Page excerpt.
"""

After much anticipation and many delays, Faultline Brewing finally opened last month at the Hangar development in Scotts Valley. This is the second location for the Sunnyvale-based brewery, and it’s the first brewery from outside the area to open a location in Santa Cruz County. While no beer is brewed on site, nine Faultline beers in a variety of styles are available on draft by the pint and in plastic growlers to go.
Before we sat down at our table, my guests and I were impressed by the modern, high-ceilinged interior, inviting bar area and open kitchen. There is seating on the first floor and a second, loft-like space above the bar. A large patio runs along two sides of the restaurant, along Skypark. Don’t be shy about bringing friends — there’s plenty of room.
And heads up, sports fans: This is the place to come if you want to watch the game. There are three large TVs above the bar, which, in addition to draft beer, offers house-crafted cocktails and wine. On the wall across from the upstairs loft, four TVs have been combined to make one enormous viewing screen.
The food is classic pub fare with some elevated twists. My friends and I dug into soft pretzel sticks and creamy, hefeweizen-infused beer cheese with crisp pints of malty Oktoberfest lager. My bourbon bacon burger was tasty, with sweet bacon and caramelized onion jam and peppery arugula tossed in a lemony vinaigrette. The nuances of the Angus, short rib and brisket mix that made up the burger itself were sadly lost when my medium-rare burger arrived well done.

"""

What you should do. According to the page excerpt on Faultline Brewing, how many TVs have been combined to form the single enormous viewing screen on the wall across from the upstairs loft?

The data.
"""

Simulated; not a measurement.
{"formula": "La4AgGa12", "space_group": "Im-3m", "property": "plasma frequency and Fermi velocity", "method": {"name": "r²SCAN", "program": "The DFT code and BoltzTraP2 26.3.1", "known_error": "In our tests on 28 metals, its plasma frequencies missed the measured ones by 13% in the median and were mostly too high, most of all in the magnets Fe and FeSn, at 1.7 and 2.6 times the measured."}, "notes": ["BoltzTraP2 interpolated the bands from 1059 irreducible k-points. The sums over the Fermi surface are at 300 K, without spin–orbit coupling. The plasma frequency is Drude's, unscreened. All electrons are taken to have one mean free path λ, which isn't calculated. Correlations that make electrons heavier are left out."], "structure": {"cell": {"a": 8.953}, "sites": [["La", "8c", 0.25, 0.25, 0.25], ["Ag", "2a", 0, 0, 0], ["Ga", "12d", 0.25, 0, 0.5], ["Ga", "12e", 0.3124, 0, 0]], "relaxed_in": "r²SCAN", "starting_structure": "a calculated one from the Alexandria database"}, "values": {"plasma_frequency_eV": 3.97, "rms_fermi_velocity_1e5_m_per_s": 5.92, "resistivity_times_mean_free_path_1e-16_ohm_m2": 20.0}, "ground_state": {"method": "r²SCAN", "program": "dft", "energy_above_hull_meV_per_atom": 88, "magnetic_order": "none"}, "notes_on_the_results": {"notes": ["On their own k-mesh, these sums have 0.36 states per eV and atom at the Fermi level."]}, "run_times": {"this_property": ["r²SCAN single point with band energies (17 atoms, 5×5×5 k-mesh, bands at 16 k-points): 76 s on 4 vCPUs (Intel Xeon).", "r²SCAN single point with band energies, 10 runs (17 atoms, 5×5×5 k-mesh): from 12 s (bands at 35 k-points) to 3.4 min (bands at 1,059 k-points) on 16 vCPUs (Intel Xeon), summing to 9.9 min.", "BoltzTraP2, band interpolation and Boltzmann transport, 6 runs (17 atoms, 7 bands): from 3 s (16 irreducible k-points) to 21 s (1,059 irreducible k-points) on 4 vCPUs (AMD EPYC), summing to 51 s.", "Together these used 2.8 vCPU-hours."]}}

"""
"""

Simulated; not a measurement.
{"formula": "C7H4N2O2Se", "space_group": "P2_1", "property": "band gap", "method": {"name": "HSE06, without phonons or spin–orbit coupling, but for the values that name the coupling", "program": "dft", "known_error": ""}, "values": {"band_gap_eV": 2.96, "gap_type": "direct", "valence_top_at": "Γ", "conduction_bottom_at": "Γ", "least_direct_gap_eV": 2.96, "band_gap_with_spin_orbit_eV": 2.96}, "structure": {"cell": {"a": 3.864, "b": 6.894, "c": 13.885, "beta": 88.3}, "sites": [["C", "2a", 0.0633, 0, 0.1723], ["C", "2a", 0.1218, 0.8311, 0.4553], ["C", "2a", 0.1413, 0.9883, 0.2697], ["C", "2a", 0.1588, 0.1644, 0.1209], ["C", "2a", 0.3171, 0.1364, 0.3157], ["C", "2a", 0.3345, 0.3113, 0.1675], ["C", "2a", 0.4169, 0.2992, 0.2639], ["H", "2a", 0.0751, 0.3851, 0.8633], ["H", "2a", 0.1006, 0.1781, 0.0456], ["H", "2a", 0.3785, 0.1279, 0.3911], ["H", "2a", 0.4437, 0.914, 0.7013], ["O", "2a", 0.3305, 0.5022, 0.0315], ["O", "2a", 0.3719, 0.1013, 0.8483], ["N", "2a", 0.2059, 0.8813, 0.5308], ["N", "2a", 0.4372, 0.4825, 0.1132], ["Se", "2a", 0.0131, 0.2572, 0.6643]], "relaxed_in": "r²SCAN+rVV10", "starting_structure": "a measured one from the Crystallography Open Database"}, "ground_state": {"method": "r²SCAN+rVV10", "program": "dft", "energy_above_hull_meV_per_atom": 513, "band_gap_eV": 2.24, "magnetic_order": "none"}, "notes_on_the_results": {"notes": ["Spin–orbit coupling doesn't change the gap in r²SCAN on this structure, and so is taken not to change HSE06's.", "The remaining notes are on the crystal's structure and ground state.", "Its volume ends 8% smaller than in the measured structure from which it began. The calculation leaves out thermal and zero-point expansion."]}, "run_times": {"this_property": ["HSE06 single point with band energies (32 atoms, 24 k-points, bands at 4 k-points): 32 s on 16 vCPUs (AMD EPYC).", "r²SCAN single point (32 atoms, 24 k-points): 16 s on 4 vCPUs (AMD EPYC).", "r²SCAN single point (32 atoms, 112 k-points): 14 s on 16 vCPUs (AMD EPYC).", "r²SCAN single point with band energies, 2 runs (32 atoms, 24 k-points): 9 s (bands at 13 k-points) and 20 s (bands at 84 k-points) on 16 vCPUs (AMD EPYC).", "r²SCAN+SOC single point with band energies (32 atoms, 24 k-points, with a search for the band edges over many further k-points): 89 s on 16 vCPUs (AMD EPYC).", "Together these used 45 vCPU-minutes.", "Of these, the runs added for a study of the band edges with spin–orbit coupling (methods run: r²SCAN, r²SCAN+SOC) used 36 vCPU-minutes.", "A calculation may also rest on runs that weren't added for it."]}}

"""
"""

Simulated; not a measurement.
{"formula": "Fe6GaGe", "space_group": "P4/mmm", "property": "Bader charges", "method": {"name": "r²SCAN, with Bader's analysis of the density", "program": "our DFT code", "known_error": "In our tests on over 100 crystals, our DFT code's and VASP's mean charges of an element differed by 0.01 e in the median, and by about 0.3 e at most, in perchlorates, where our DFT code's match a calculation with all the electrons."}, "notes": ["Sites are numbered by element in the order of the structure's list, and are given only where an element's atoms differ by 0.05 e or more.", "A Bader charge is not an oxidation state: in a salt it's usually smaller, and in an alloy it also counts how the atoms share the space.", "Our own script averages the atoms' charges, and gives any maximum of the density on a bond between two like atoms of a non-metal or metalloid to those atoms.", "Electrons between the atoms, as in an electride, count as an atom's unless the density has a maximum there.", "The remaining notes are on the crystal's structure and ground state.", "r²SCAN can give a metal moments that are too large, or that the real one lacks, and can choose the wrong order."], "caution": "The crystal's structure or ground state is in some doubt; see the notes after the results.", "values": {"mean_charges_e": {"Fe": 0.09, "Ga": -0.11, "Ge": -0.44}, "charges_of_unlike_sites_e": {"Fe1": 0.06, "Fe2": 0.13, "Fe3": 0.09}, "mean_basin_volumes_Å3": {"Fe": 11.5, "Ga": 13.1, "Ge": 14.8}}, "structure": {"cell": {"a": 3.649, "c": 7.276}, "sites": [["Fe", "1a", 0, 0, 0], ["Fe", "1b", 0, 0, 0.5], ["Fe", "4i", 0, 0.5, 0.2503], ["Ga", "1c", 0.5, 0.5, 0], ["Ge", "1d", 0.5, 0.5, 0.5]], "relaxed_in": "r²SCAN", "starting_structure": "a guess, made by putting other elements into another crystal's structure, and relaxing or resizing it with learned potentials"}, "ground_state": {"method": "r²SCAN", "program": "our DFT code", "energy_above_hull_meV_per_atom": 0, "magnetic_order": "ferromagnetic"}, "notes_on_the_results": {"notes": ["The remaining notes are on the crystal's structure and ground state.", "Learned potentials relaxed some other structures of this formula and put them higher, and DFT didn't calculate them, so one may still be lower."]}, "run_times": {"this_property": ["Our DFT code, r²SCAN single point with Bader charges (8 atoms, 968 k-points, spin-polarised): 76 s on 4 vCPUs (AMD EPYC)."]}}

"""

Output below. Four TVs.